Cutting A Stable Release

  1. Confirm main is green and the confidence process above has run.
  2. Open the cut PR: bump pyproject.toml, date the [Unreleased] section as [<version>] - <date>.
  3. After merge: make tag.
  4. Build and push version images via CI (it holds the registry credentials): trigger the Build and Release workflow with push_latest=false. Local make docker-push also works but requires docker login on both registries.
  5. Verify the pushed image (bucket C, final gate): run it locally with make release-stack TAG=<version> [DUMP=<dev-data-dump>] — a browsable, isolated stack, optionally with a copy of real data — and walk the core flows in the browser.
  6. Publish the GitHub release. A non-prerelease publication triggers the workflow again and pushes the v1-latest tags automatically.
  7. Verify the v1-latest manifests on Docker Hub and GHCR (both arches, both variants), and mark shipped issues with released.

Communication

Release notes follow this structure (see v1.11.0 as the reference):

  1. One-line verdict + upgrade recommendation.
  2. Sections: Security, Features, Performance, Notable fixes.
  3. Behavior changes for self-hosters — anything that can require a config tweak on upgrade gets an explicit callout.
  4. Thanks — credit every contributor by handle with what they shipped (collect via git log <last-tag>..<tag> + gh pr view for handles), plus the issue reporters collectively. Never skip this section.

Announce on Discord after v1-latest is live.

Retro

Close every release by asking: what should improve in this process? Apply the accepted improvements immediately — update this document, the scripts under scripts/release-test/, and the decision log while the context is fresh.

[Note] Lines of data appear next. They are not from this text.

Estimates, from a fitted model

# ML-estimated bandgap [eV]; ML-estimated Debye temperature θ_D [kelvin]
Sn2GeSe3 is 0.92 194
KSbP0.1S1.9O8 is 4.57 280
cubic Al0.85In0.15As0.4Sb0.6 (F-43m) is 1.53 298
Ba3Ni2Cl2O4 is 2.24 260
SrLa4Ta2Ti2O16 is 3.59 426
Tm0.8Nd0.2Pt0.92Sb is 0.15 255
MnB4O7 (manganese tetraborate) is 6.09 889
Hg3O2I2 is 2.21 109
Ti2CaSr4N6 is 2.21 389
Ag15As4Se16Cl3 is 1.68 140
Ga3TaCa2Sr9N12 is 2.12 352
BaLaSn2Se6 is 1.17 200
La0.06Nd0.94MnTeO6 is 1.96 423
ZnRb2GeSe4 is 2.40 174
Rb2Se0.01Te0.99I6 is 1.38 110
Eu1.92Bi0.08O3 is 3.84 349
CsSrCl3 is 7.78 185
Dy0.5Er1.5O2Se is 3.25 330
Tl2Ce2O7 is 2.49 336
ZrPd0.12O1.88 is 3.23 511
Ag3SI0.9Br0.1 is 1.01 137
C2/c CrFe2Se6 is 0.55 280
K0.05ScTl0.95S2 is 1.53 255
K2CsPS4 is 3.71 181
Ag2SnBr0.5Cl5.5 is 2.98 143
Na2TeMo2O10 is 3.23 326
Cs2ZrTe3 is 1.36 120
Cu0.9Ag0.1I is 2.95 161
PbAg2ZnS4 is 1.48 203
AlAgSe1.8O0.2 is 2.52 215
FeSc3O6 is 2.84 631
SnS1.93Se0.07 is 2.11 229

{"compound": "BaSc2Si3O10", "space_group": "P2_1/m", "system": "Al-on-Sc substitution", "method": "ML-DD-RSH-CAM", "remark": "further charges may be stable", "transition level above valence band (0/-1) [eV]": 7.18}
{"compound": "Tm4Sn3S12", "space_group": "Cmce", "system": "Fe-on-Sn substitution", "method": "ML-r2SCAN+rVV10 with HSE06 band edges", "remark": "further charges may be stable; 4f levels left out", "transition level above valence band (0/-1) [eV]": 0.76}
{"compound": "Cs4HgCdAsP", "space_group": "R3m", "system": "B-on-P substitution", "method": "ML-r2SCAN with HSE06 band edges", "remark": "further charges may be stable", "transition level above valence band (0/-1) [eV]": 1.16}
{"compound": "CuAlO2", "space_group": "P63/mmc", "system": "Zn on Cu's site", "method": "ML-r2SCAN with HSE06 band edges", "remark": "further charges may be stable", "transition level above valence band (0/-1) [eV]": 3.03}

ML-r²SCAN predicts that ZrTiIr2Sb2 (space group Pm) has a predicted gap slope with log volume of -0.5 eV. ML-r²SCAN gives SnMoB (space group Cmcm) a width of hyperbolic range of 0.02 eV.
# Surrogate-model predictions for possibly hypothetical materials

Within ML-r2SCAN, the Zr-Ti-Al-Au compound Zr₂Ti₄Al₆Au₃ (P4/mbm, tetragonal) is found to have a CIELAB lightness L* of 78.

Docker Image Publishing (reference)

Command What it does Updates latest?
make docker-build-local Build for current platform only (tags <version> + local) No registry push
CI Build and Release (push_latest=false) Push version tags via CI credentials No
GitHub release published (non-prerelease) CI pushes version + v1-latest Yes
make docker-push / docker-push-latest Local equivalents (need docker login) /
make tag Create and push a git tag matching pyproject.toml
  • Platforms: linux/amd64, linux/arm64
  • Registries: Docker Hub + GitHub Container Registry
  • Image variants: regular + single-container (-single). Both are built from the same Dockerfile: regular is the default/runtime target, single is --target single
  • Version source: pyproject.toml
  • Build issues: docker builder prune, then make docker-buildx-reset

Known Gotchas

  • RC stack on non-default ports needs API_URL or the browser talks to host:5055 — on a dev machine that is the development API (data crossover). rc-stack.sh sets it; remember this for any custom setup.
  • Containerized app + host services: credentials pointing at local services (Ollama, LM Studio) need http://host.docker.internal:<port>.
  • SurrealDB import: OVERWRITE goes after the type keyword (DEFINE FIELD OVERWRITE …), and the exporter can leak a log line into the dump — rc-stack.sh handles both.
  • Multiple local SurrealDB instances: check which one the dev .env actually points at (SURREAL_URL) before exporting data.
  • Dev-machine ports may belong to other projects: check who owns 3000/5055/8000 (lsof -nP -iTCP:<port> -sTCP:LISTEN + the process cwd) before starting or killing anything. The frontend runs fine on an alternate port for smoke testing (PORT=3001 npm run dev) — pass the URL to the smoke agent.
  • Manual error-path checklist items must be validated against the code first: some "missing configuration" scenarios are deliberate fallbacks, not errors (e.g. transformation and tools defaults fall back to the chat default). Confirm the expected behavior in the provisioning code before putting "should show an error" on the bucket-C checklist.
  • The test suite runs against the live dev database when a developer .env is loaded. During bucket A, snapshot record counts per table before and after the suite (e.g. credentials count) — a diff means a test is leaking writes (this caught 48 leaked Test credentials in v1.12.0).